JAPAN: Kodomo no hi (meaning "Children’s Day) /May 5
Kodomo no hi (meaning "Children’s Day) is a Japanese national holiday which takes place annually on May 5, the fifth day of the fifth month, during the Golden Week (meaning long vacation) period. It is a day set aside to respect children's personalities and to celebrate their happiness.
In my family, boys are celebrated in this festival because Hinamatsuri is for girls.Generally speaking this festival is for boys and girls.
On this day, families raise the carp-haped Koinobori flags, one for each boy (or child), and display the doll of Kintarou usually riding on a large carp, and the traditional Japanese military helmet, Kabuto.
Kintarou and the Kabuto are both symbols of a strong and healthy boy. Kintarou is the childhood name of Sakata no Kintoki who was a hero in the Heian period, a subordinate samurai of Minamoto no Raikou, having been famous for his strength when he was a child in Japan. It is said that Kintarou mounted on a bear, instead of a horse, and played with animals in the mountain when he was a young boy. Mochi rice cakes wrapped in kashiwa oak leaves, that is, kashiwa-mochi and chimaki, are traditionally served on this day.
Tango no Sekku..
It was originally called Tango no Sekku (端午の節句), which may originally be the Chinese Dragon Boat Festival.

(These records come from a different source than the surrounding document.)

Surrogate-model predictions

{"compound": "P63/mmc Hf(0001) on Cmcm VB(111)", "method": "ML-predicted r²SCAN+rVV10", "work of separation [J m⁻²]": 4.58}
{"compound": "Re(0001) on YAlO3(100) (orthorhombic perovskite structure)", "method": "ML-predicted r²SCAN+rVV10", "remark": "this method failed a lab check: a work of adhesion's change between two substrates", "work of separation [J m⁻²]": 1.6}
{"compound": "Fm-3m LaSb(100) on P42/mcm AgTaF6(001)", "method": "ML-predicted r²SCAN+rVV10", "remark": "this method failed a lab check: work of separation", "work of separation [J m⁻²]": 1.01}
{"compound": "Im-3m Cs(100) on Pm-3m TbZn(111)", "method": "ML-predicted r²SCAN+rVV10", "work of separation [J m⁻²]": 0.78}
Estimated by a model fitted to DFT

{"compound": "Fm-3m YP(100)/Fm-3m K2SiF6(111)", "method": "ML-predicted r2SCAN+rVV10", "remark": "this method failed a lab check: work of separation", "work of separation [J/m²]": 0.21}
{"compound": "Pm-3m YPd3(111)/R-3c Ga2O3(0001)", "method": "ML-predicted r2SCAN+rVV10", "remark": "this method failed a lab check: work of separation", "work of separation [J/m²]": 2}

Sekku means a season's festival (there are nowadays five Sekku per year). This one was considered to mark the beginning of the summer or of the rainy season. Tango has a double meaning: Tan means "edge""first" and go means "noon". In Japanese go also means five , which could refer to the date of the festival being the fifth day of the fifth month. From the beginning of history, the fifth month of the Chinese calendar was said to be a month for purification, and many rites that were said to drive away evil spirits were performed in this month.
Although it is not known precisely when this day started to be celebrated, it was probably during the reign of the Empress Suiko (593-628 A.D.). In Japan, Tango no Sekku was assigned to the 5th day of the 5th month after the Nara period. Until recently, Tango no Sekku was known as Boys' Day (also known as Feast of Banners) while Girls' Day (Hinamatsuri) was celebrated on March 3. In 1948, the government decreed this day to be a national holiday to celebrate the happiness of all children and to express gratitude towards mothers. It was then renamed Kodomo no hi. There is some disgruntlement that, despite its renaming, it is still Boys' Day and it is inappropriate that Boys' Day is a national holiday, while Girls' Day on March 3 is not a national holiday.
My family doesn’t set kabuto and the carp-haped Koinobori flags because of tronblesome… my mother said.